[Action item]: Copy out once more, exactly, the line with "hexalithium uranate (Li6UO6)" and all the lines after it, up to the last line of the data.

Material for this exercise: Begin

Calculated properties

monoclinic gallia | PBEsol (remark: without LO-TO splitting) | top zone-centre optical mode 733 cm-1 [observed: highest zone-centre phonon 767.3 cm⁻¹ (beta, monoclinic, 293 K, polarized micro-Raman)]
W6Ni7 (space group R-3m) | PBEsol | formation enthalpy 0.0 eV/atom
Sn2MnTe2F2 (space group P-4m2) | r2SCAN | mean atomic volume 24 Å³ per atom
bismuth indate (BiInO3) (space group Pna2_1), uniaxially strained by -1.6% along [010] | r2SCAN | length of lattice vector a 6.011 Å | unit-cell edge length b 5.547 Å | lattice constant c 8.459 Å | density ρ 8.755 g cm⁻³ | average nearest-neighbor distance ⟨dNN⟩ 2.162 Å | shortest O–X distance (X in the first shell) 2.141 Å [observed: BiInO3 (Pna21): a = 5.955, b = 5.602, c = 8.386 Å (diffraction, on the paper's own axes)]
Fr3Rb2AgSbP (space group R3m) | PET-MAD-S 1.6 (machine-learned potential) (remark: without LO-TO splitting) | top zone-centre optical mode 282 cm-1
ilmenite-type zinc tin trioxide, uniaxially strained by +1% along [0001] | r2SCAN | length of lattice vector a 5.298 Å | lattice constant c 14.22 Å | density ρ 6.691 g cm⁻³ | average nearest-neighbor distance ⟨dNN⟩ 2.038 Å | shortest Zn–X distance (X in the first shell) 2.036 Å | longest Zn–neighbour distance in the first coordination sphere 2.299 Å [observed: unstrained ZnSnO3 (R-3): a = 5.284, c = 14.091 Å (powder, X-ray diffraction)]
TiMn2In intermetallic (space group P4/mmm), at the lattice parameters of TiMn2Al | PBEsol (remark: doubtful) | theoretical bandgap energy 0.0 eV
In2ScAlO6 (space group C2/m) | HSE06 | electron band mass 0.33 m_e
C10H3Br2Cl2IN2 (space group P1) | rVV10 (remark: doubtful) | hole effective mass (harmonic mean over directions) 5.793 m_e
Pt5Ni intermetallic (space group Cmmm) | LDA (remark: doubtful: it includes the strain energy of another functional's geometry) | formation enthalpy 0.0 eV/atom
LiAgIn2Se4 (space group Fmm2) | r2SCAN | theoretical bandgap energy 1.0 eV
MgLaPt intermetallic (space group C2/m), at a pressure of 2 GPa | r2SCAN | mean atomic volume 24 Å³ per atom
Ir4CuNi3 intermetallic (space group Fmm2) | LDA | density of states within about 0.2 eV of the Fermi energy 1.293 states/eV per atom
SnZn3 intermetallic (space group Pm-3m) | OFR2 | formation enthalpy 0.2 eV/atom
AuCuSO (space group R3m) | LDA+U | density of states within about 0.2 eV of the Fermi energy 0.529 states/eV per atom | average Fermi velocity 3.018 10⁵ m/s
Ba2Pd4AuBi3 intermetallic (space group P-4m2), at the lattice parameters of Ba2Pd4AuSb3 | r2SCAN | theoretical bandgap energy 0.0 eV
BaAlBO3F2 (space group P6_3/m), at a pressure of 12 GPa | PET-OMAD-S (machine-learned potential) | mean atomic volume 11 Å³ per atom [observed: BaAlBO3F2 (P63/m) at ambient pressure: volume 12.12 Å³/atom (diffraction)]
TiNi5 intermetallic (space group Cmmm) | PBEsol | density of states within about 0.2 eV of the Fermi energy 1.050 states/eV per atom | G_VRH 94.67 GPa | VRH Young's modulus 248.4 GPa | Poisson's ratio (Voigt–Reuss–Hill average) 0.312 | isotropic aggregate VP 6.341 km/s | transverse sound velocity vt of the polycrystalline aggregate 3.315 km/s
CoPtPd2Si5 (cobalt platinum palladium silicide) (space group P3m1), uniaxially strained by +3% along [0001] | AM05 | density of states within about 0.2 eV of the Fermi energy 0.363 states/eV per atom
SnZn6S7 (tin zinc sulfide) (space group R3m) | HSE06 | theoretical smallest valence-to-conduction band gap at the same k-point 1.326 eV | median energy of optical transitions 6.642 eV
rhodium aluminide (RhAl) (space group P2_13), at the lattice parameters of PdAl | PBEsol | theoretical bandgap energy 0.0 eV
Sn2Ge3STe4 (space group C2/m) | PBEsol | mean atomic volume 26 Å³ per atom
Co3Ru2 intermetallic (space group P4/mmm) | r2SCAN | theoretical bandgap energy 0.0 eV
CaRhCl6 (space group R-3) | LDA | density of states within about 0.2 eV of the Fermi energy 0.780 states/eV per atom
C10H10Br2N2 (space group P-1), at a pressure of 3 GPa | rVV10 (remark: without LO-TO splitting) | top zone-centre optical mode 3177 cm-1
NiBeZn2S4 (nickel beryllium zinc sulfide) (space group I-42m) | PET-OMat-S (machine-learned potential) (remark: without LO-TO splitting) | top zone-centre optical mode 493 cm-1
VPt intermetallic (space group Pm-3m) | r2SCAN | formation enthalpy -0.4 eV/atom
CdSnSeTe, freestanding sheet, -1% equibiaxial in-plane strain | LDA | density of states within about 0.2 eV of the Fermi energy 0.257 states/eV per atom | E_strained − E_unstrained 1.160 meV/atom | mean normal membrane stress (tension positive) -0.295 N/m
hexalithium uranate (Li6UO6) (space group R-3m), uniaxially strained by +1% along [1-100] | r2SCAN | static relative permittivity 7
TaNiCo2 intermetallic (space group P4/mmm) | EAM (force field) | bulk modulus B 220 GPa
Ca2CdO3 (space group Immm) | HSE06 | length of lattice vector a 3.386 Å | unit-cell edge length b 4.781 Å | lattice constant c 10.08 Å | density ρ 4.899 g cm⁻³ | average nearest-neighbor distance ⟨dNN⟩ 2.381 Å
InPd6Te (indium palladium telluride) (space group P4/mmm) | optB88-vdW | mean atomic volume 17 Å³ per atom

Material for this exercise: End

[Solution to this task]:
hexalithium uranate (Li6UO6) (space group R-3m), uniaxially strained by +1% along [1-100] | r2SCAN | static relative permittivity 7
TaNiCo2 intermetallic (space group P4/mmm) | EAM (force field) | bulk modulus B 220 GPa
Ca2CdO3 (space group Immm) | HSE06 | length of lattice vector a 3.386 Å | unit-cell edge length b 4.781 Å | lattice constant c 10.08 Å | density ρ 4.899 g cm⁻³ | average nearest-neighbor distance ⟨dNN⟩ 2.381 Å
InPd6Te (indium palladium telluride) (space group P4/mmm) | optB88-vdW | mean atomic volume 17 Å³ per atom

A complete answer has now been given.